After another few weeks of foraging, the chicks begin to take their first flights. The adults fly south one by one, and by mid-August the fledglings have followed. The shoreline at the point feels lonely and eerily quiet without the plovers. Our friends have left for three seasons and the work of the monitor is complete for the year.

The work is immensely gratifying. And, as such, there is a paradox that inheres. Up close, monitors know these birds as individuals. We hold them briefly in the hands at banding, do a slow dance along the shore to pass one another without alarm; we celebrate when their eggs hatch and the chicks take first flight, mourn when they die. We say goodbye high summer until the following spring. But they are wild, too. The paradox is one between closeness and wildness. Those things we claim to hold just as soon wriggle between the fingers and fly away.
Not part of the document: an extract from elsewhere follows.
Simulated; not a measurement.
{"formula": "AlWO4", "space_group": "P2_1/c", "property": "effective masses", "method": {"name": "r²SCAN+U without spin–orbit coupling or phonons, as the bare bands' conductivity masses, averaged over each edge's carriers at 300 K", "program": "Our DFT code and BoltzTraP2 26.3.1"}, "notes": ["A carrier's mass is the harmonic mean over directions.", "The distance to the next band is the least at one k-point, among the states within 0.1 eV of the edge.", "Spin–orbit coupling on its heavy atoms can change the masses markedly.", "The moments are held in their order, which a real crystal may have lost at 300 K. Another order, even of nearly the same energy, can halve or double a heavy mass.", "Values are capped at 50 mₑ. A heavier mass is only rough, and the interpolation's noise can make it far too light.", "These masses can depend strongly on the U, and with the same U two codes differed by a quarter in one of our tests. Real carriers in such a crystal may hop as small polarons, which are left out.", "The remaining notes are on the crystal's structure and ground state.", "The gap in r²SCAN+U may be too narrow, but a U on Mo or W can also open a gap in a crystal that is really a metal.", "The magnetic orders were compared without spin–orbit coupling, which is strong on W, and can change which is lowest.", "r²SCAN+U can choose the wrong magnetic order, or give one to a crystal that really has none.", "A U can give moments to a compound with one d electron that really has none, as it does the metal SrVO₃, and VO₂, whose ions really pair."], "caution": "Some of these results are doubtful; see the notes after them.", "structure": {"cell": {"a": 5.405, "b": 4.499, "c": 5.431, "beta": 112.84}, "sites": [["Al", "2a", 0, 0, 0], ["W", "2d", 0.5, 0, 0.5], ["O", "4e", 0.1468, 0.197, 0.3392], ["O", "4e", 0.3404, 0.6929, 0.64]], "relaxed_in": "r²SCAN+U (U = 3 eV on W)", "starting_structure": "a calculated one from the Alexandria database"}, "values": {"electron_mass_mₑ": 0.94, "electron_masses_by_direction_mₑ": {"along c": 0.42, "along b": 1.2, "normal to the bc plane": "over 50"}, "electron_density_of_states_mass_mₑ": 1.9, "effective_density_of_conduction_states_at_300_K_per_cm3": 6.4e+19, "distance_to_the_next_conduction_band_of_its_spin_eV": 0.59, "hole_mass_mₑ": 7.1, "hole_masses_by_direction_mₑ": {"along b": 4.5, "at 4° from c": 5.7, "at 4° from the normal to the bc plane": 38}, "hole_density_of_states_mass_mₑ": 13, "effective_density_of_valence_states_at_300_K_per_cm3": 1.2e+21, "distance_to_the_next_valence_band_of_its_spin_eV": 0.07}, "ground_state": {"method": "r²SCAN+U", "program": "our DFT code", "energy_above_hull_meV_per_atom": 51, "magnetic_order": "antiferromagnetic"}, "repeats": [{"of": "a calculation of effective masses", "report": ["Carrier masses, on the structure that our DFT code relaxed, by BoltzTraP2 on VASP's bands in r²SCAN+U without spin–orbit coupling, whose gap is 0.77 eV. They are averaged over the carriers in all of a band edge's valleys at 300 K, with one relaxation time.", "Electrons: 0.44 mₑ along c, 1.28 along b and 180 normal to the bc plane, with a harmonic mean of 0.99. Their density-of-states mass, with all bands and valleys, is 1.91 mₑ. At the edge's own wavevector, the next band of its spin lies 0.51 eV higher. Among the states within 0.1 eV of the edge, that vertical distance falls to about 0.50 eV.", "Holes: 4.26 mₑ along b, 5.69 at 2° from c and 58 at 2° from the normal to the bc plane, with a harmonic mean of 7.02. Their density-of-states mass, with all bands and valleys, is 13.8 mₑ. At the edge's own wavevector, the next band of its spin lies 0.41 eV lower. Among the states within 0.1 eV of the edge, that vertical distance falls to about 0.02 eV.", "A mass over 50 mₑ is only rough, and the interpolation's noise can make it far too light.", "The magnetic cell is twice as large as the crystal's primitive cell. That folds the bands, so the next band can be the same one, brought from another wavevector.", "Each run chooses its own uniform k-mesh, which here has 216 points, so part of any difference from another run may be the mesh's.", "These masses can depend strongly on the U, and with the same U two codes differed by a quarter in one of our tests. Real carriers in such a crystal may hop as small polarons, which are left out.", "VASP can't search for the lowest filling of the d orbitals, so it was started from the one that our DFT code found, and kept that."], "run_times": {"this_calculation": ["Our DFT code, r²SCAN+U single point, 3 runs (24 atoms, spin-polarised): from 7 s (50 k-points) to 14 s (168 k-points) on 16 vCPUs (AMD EPYC), summing to 30 s.", "Our DFT code, r²SCAN+U single point, 2 runs (24 atoms, 24 k-points, spin-polarised, light settings): 12 s each on 4 vCPUs (AMD EPYC).", "Our DFT code, r²SCAN+U search for the lowest filling of the orbitals, 2 runs (24 atoms, 12 k-points, spin-polarised, light settings): 13 to 86 s each on 4 vCPUs (AMD EPYC).", "BoltzTraP2, band interpolation and Boltzmann transport (24 atoms, 6 bands, 639 irreducible k-points): 26 s on 4 vCPUs (Intel Xeon)."]}}], "notes_on_the_results": {"notes": ["Electrons: 0.42 mₑ along c, 1.20 along b and 240 normal to the bc plane, with a harmonic mean of 0.94. Their density-of-states mass, with all bands and valleys, is 1.87 mₑ. At the edge's own wavevector, the next band of its spin lies 0.60 eV higher. Among the states within 0.1 eV of the edge, that vertical distance falls to about 0.59 eV.", "The magnetic cell is twice as large as the crystal's primitive cell. That folds the bands, so the next band can be the same one, brought from another wavevector.", "The remaining notes are on the crystal's structure and ground state.", "The crystal lies 51 meV per atom above another structure of this formula, a measured one (COD 1544388) in space group C2/m."], "on_the_method": {"known_error": "We have no test on magnets or on bands as narrow as its holes', whose masses depend strongly on the functional and the U, and whose real carriers often hop as small polarons."}}, "run_times": {"this_property": ["Our DFT code, r²SCAN+U single point with band energies, 7 runs (24 atoms, 168 k-points, spin-polarised): from 13 s (bands at 2 k-points) to 50 s (bands at 320 k-points) on 16 vCPUs, summing to 3.6 min.", "BoltzTraP2, band interpolation and Boltzmann transport (24 atoms, 6 bands, 631 irreducible k-points): 26 s on 4 vCPUs (Intel Xeon).", "Together these used 60 vCPU-minutes."]}}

If we are to see the Great Lakes population of piping plovers continue to recover, along with that of their beleaguered cohabitants — to see our collective habitat, home, begin to swing back toward fullness — we must acknowledge and puzzle with this paradox. We must learn to understand these creatures as simultaneously entwined with human activity and possessing an inherent, unruly freedom. Then we can honor them not simply as numbers in a population but as individuals, as wild neighbors, even as kin. And recognize that their flourishing is our flourishing. We share this shrine, after all.

Here, approaching the end of August, a new season has come to Dimmick’s Point. Migrating shorebirds stop to rest on their way south from the Arctic, sand cherries ripen to burgundy among the dunes and the last Pitcher’s thistle blooms go to seed and rise into the air. Waves break at shore and cottonwood leaves rattle dry in the wind. I say my goodbyes until the plovers return next spring.